* [WORK TO COMPLETE] From the listing below, reproduce word for word the part that opens with the line containing "vdW-DF3-opt2 predicts that" and closes with the line containing "of 1569 cm^-1."; reproduce nothing else.

* [GIVEN ENTRIES]

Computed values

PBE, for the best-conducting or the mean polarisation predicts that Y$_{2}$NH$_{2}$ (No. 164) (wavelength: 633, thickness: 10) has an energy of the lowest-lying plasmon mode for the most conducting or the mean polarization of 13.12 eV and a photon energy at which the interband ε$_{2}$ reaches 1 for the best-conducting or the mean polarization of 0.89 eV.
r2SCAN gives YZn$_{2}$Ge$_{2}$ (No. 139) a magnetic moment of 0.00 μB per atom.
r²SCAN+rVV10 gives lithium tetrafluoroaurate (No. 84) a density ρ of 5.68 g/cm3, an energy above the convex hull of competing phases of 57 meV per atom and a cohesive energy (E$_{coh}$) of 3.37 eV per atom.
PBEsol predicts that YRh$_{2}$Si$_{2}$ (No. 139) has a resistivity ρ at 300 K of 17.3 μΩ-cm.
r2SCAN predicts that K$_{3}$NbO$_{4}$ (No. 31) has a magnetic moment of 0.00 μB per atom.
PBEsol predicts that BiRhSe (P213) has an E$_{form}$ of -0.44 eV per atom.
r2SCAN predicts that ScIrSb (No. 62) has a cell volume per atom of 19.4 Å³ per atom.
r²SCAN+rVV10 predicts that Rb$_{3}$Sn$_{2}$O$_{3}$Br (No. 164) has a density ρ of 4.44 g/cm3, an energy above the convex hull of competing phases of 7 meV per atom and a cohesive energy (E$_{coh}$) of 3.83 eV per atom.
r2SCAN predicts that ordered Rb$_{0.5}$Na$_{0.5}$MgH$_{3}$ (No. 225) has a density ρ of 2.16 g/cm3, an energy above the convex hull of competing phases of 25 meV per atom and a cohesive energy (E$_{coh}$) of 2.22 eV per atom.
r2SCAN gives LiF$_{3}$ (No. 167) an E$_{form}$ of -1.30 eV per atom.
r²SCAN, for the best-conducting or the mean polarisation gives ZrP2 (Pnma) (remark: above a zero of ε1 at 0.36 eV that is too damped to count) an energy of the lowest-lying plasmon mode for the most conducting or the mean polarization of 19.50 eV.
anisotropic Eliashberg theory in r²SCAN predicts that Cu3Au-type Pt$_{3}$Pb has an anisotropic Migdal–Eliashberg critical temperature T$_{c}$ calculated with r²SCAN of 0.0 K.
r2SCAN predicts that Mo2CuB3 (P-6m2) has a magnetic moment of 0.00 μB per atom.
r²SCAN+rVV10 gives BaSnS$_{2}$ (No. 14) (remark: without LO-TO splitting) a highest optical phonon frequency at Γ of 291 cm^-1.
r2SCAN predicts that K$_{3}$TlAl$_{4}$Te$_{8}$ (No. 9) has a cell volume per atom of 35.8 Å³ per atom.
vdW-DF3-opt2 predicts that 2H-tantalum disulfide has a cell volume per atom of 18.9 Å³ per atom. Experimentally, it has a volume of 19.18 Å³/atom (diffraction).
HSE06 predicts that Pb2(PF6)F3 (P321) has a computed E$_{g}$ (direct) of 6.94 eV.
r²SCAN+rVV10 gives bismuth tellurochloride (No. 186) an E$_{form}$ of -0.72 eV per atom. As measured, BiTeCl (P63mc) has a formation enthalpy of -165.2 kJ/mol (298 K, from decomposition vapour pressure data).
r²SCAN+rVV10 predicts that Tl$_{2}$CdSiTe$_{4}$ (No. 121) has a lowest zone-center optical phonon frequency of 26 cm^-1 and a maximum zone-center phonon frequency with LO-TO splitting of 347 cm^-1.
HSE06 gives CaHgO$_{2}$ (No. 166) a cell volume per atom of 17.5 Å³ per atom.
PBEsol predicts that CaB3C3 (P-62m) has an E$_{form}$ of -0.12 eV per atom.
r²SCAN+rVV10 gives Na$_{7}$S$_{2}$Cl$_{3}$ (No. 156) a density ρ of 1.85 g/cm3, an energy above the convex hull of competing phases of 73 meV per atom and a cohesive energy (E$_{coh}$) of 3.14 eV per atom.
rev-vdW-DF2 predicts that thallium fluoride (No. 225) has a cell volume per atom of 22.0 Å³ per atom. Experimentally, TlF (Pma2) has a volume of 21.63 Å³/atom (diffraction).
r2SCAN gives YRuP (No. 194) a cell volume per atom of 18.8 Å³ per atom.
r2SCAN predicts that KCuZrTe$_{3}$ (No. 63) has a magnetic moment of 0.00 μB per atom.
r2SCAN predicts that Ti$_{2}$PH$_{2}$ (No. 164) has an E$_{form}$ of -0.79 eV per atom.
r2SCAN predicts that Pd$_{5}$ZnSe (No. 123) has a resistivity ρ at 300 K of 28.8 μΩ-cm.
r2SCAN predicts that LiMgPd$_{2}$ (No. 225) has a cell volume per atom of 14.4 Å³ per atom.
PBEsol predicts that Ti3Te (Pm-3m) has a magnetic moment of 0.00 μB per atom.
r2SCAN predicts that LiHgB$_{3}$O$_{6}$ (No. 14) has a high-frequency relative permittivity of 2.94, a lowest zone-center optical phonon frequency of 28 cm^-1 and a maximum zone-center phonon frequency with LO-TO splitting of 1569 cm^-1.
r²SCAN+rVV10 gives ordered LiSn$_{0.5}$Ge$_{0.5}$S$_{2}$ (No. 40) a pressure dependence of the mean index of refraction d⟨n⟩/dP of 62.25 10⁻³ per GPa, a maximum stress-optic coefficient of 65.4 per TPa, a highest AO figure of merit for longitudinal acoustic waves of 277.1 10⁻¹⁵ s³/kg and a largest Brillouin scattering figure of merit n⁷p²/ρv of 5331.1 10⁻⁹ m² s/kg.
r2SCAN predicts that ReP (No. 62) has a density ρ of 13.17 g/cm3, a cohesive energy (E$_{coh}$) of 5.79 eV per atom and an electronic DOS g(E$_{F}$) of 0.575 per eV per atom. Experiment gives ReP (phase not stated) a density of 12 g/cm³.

* [OUTPUT OF THE TASK]
vdW-DF3-opt2 predicts that 2H-tantalum disulfide has a cell volume per atom of 18.9 Å³ per atom. Experimentally, it has a volume of 19.18 Å³/atom (diffraction).
HSE06 predicts that Pb2(PF6)F3 (P321) has a computed E$_{g}$ (direct) of 6.94 eV.
r²SCAN+rVV10 gives bismuth tellurochloride (No. 186) an E$_{form}$ of -0.72 eV per atom. As measured, BiTeCl (P63mc) has a formation enthalpy of -165.2 kJ/mol (298 K, from decomposition vapour pressure data).
r²SCAN+rVV10 predicts that Tl$_{2}$CdSiTe$_{4}$ (No. 121) has a lowest zone-center optical phonon frequency of 26 cm^-1 and a maximum zone-center phonon frequency with LO-TO splitting of 347 cm^-1.
HSE06 gives CaHgO$_{2}$ (No. 166) a cell volume per atom of 17.5 Å³ per atom.
PBEsol predicts that CaB3C3 (P-62m) has an E$_{form}$ of -0.12 eV per atom.
r²SCAN+rVV10 gives Na$_{7}$S$_{2}$Cl$_{3}$ (No. 156) a density ρ of 1.85 g/cm3, an energy above the convex hull of competing phases of 73 meV per atom and a cohesive energy (E$_{coh}$) of 3.14 eV per atom.
rev-vdW-DF2 predicts that thallium fluoride (No. 225) has a cell volume per atom of 22.0 Å³ per atom. Experimentally, TlF (Pma2) has a volume of 21.63 Å³/atom (diffraction).
r2SCAN gives YRuP (No. 194) a cell volume per atom of 18.8 Å³ per atom.
r2SCAN predicts that KCuZrTe$_{3}$ (No. 63) has a magnetic moment of 0.00 μB per atom.
r2SCAN predicts that Ti$_{2}$PH$_{2}$ (No. 164) has an E$_{form}$ of -0.79 eV per atom.
r2SCAN predicts that Pd$_{5}$ZnSe (No. 123) has a resistivity ρ at 300 K of 28.8 μΩ-cm.
r2SCAN predicts that LiMgPd$_{2}$ (No. 225) has a cell volume per atom of 14.4 Å³ per atom.
PBEsol predicts that Ti3Te (Pm-3m) has a magnetic moment of 0.00 μB per atom.
r2SCAN predicts that LiHgB$_{3}$O$_{6}$ (No. 14) has a high-frequency relative permittivity of 2.94, a lowest zone-center optical phonon frequency of 28 cm^-1 and a maximum zone-center phonon frequency with LO-TO splitting of 1569 cm^-1.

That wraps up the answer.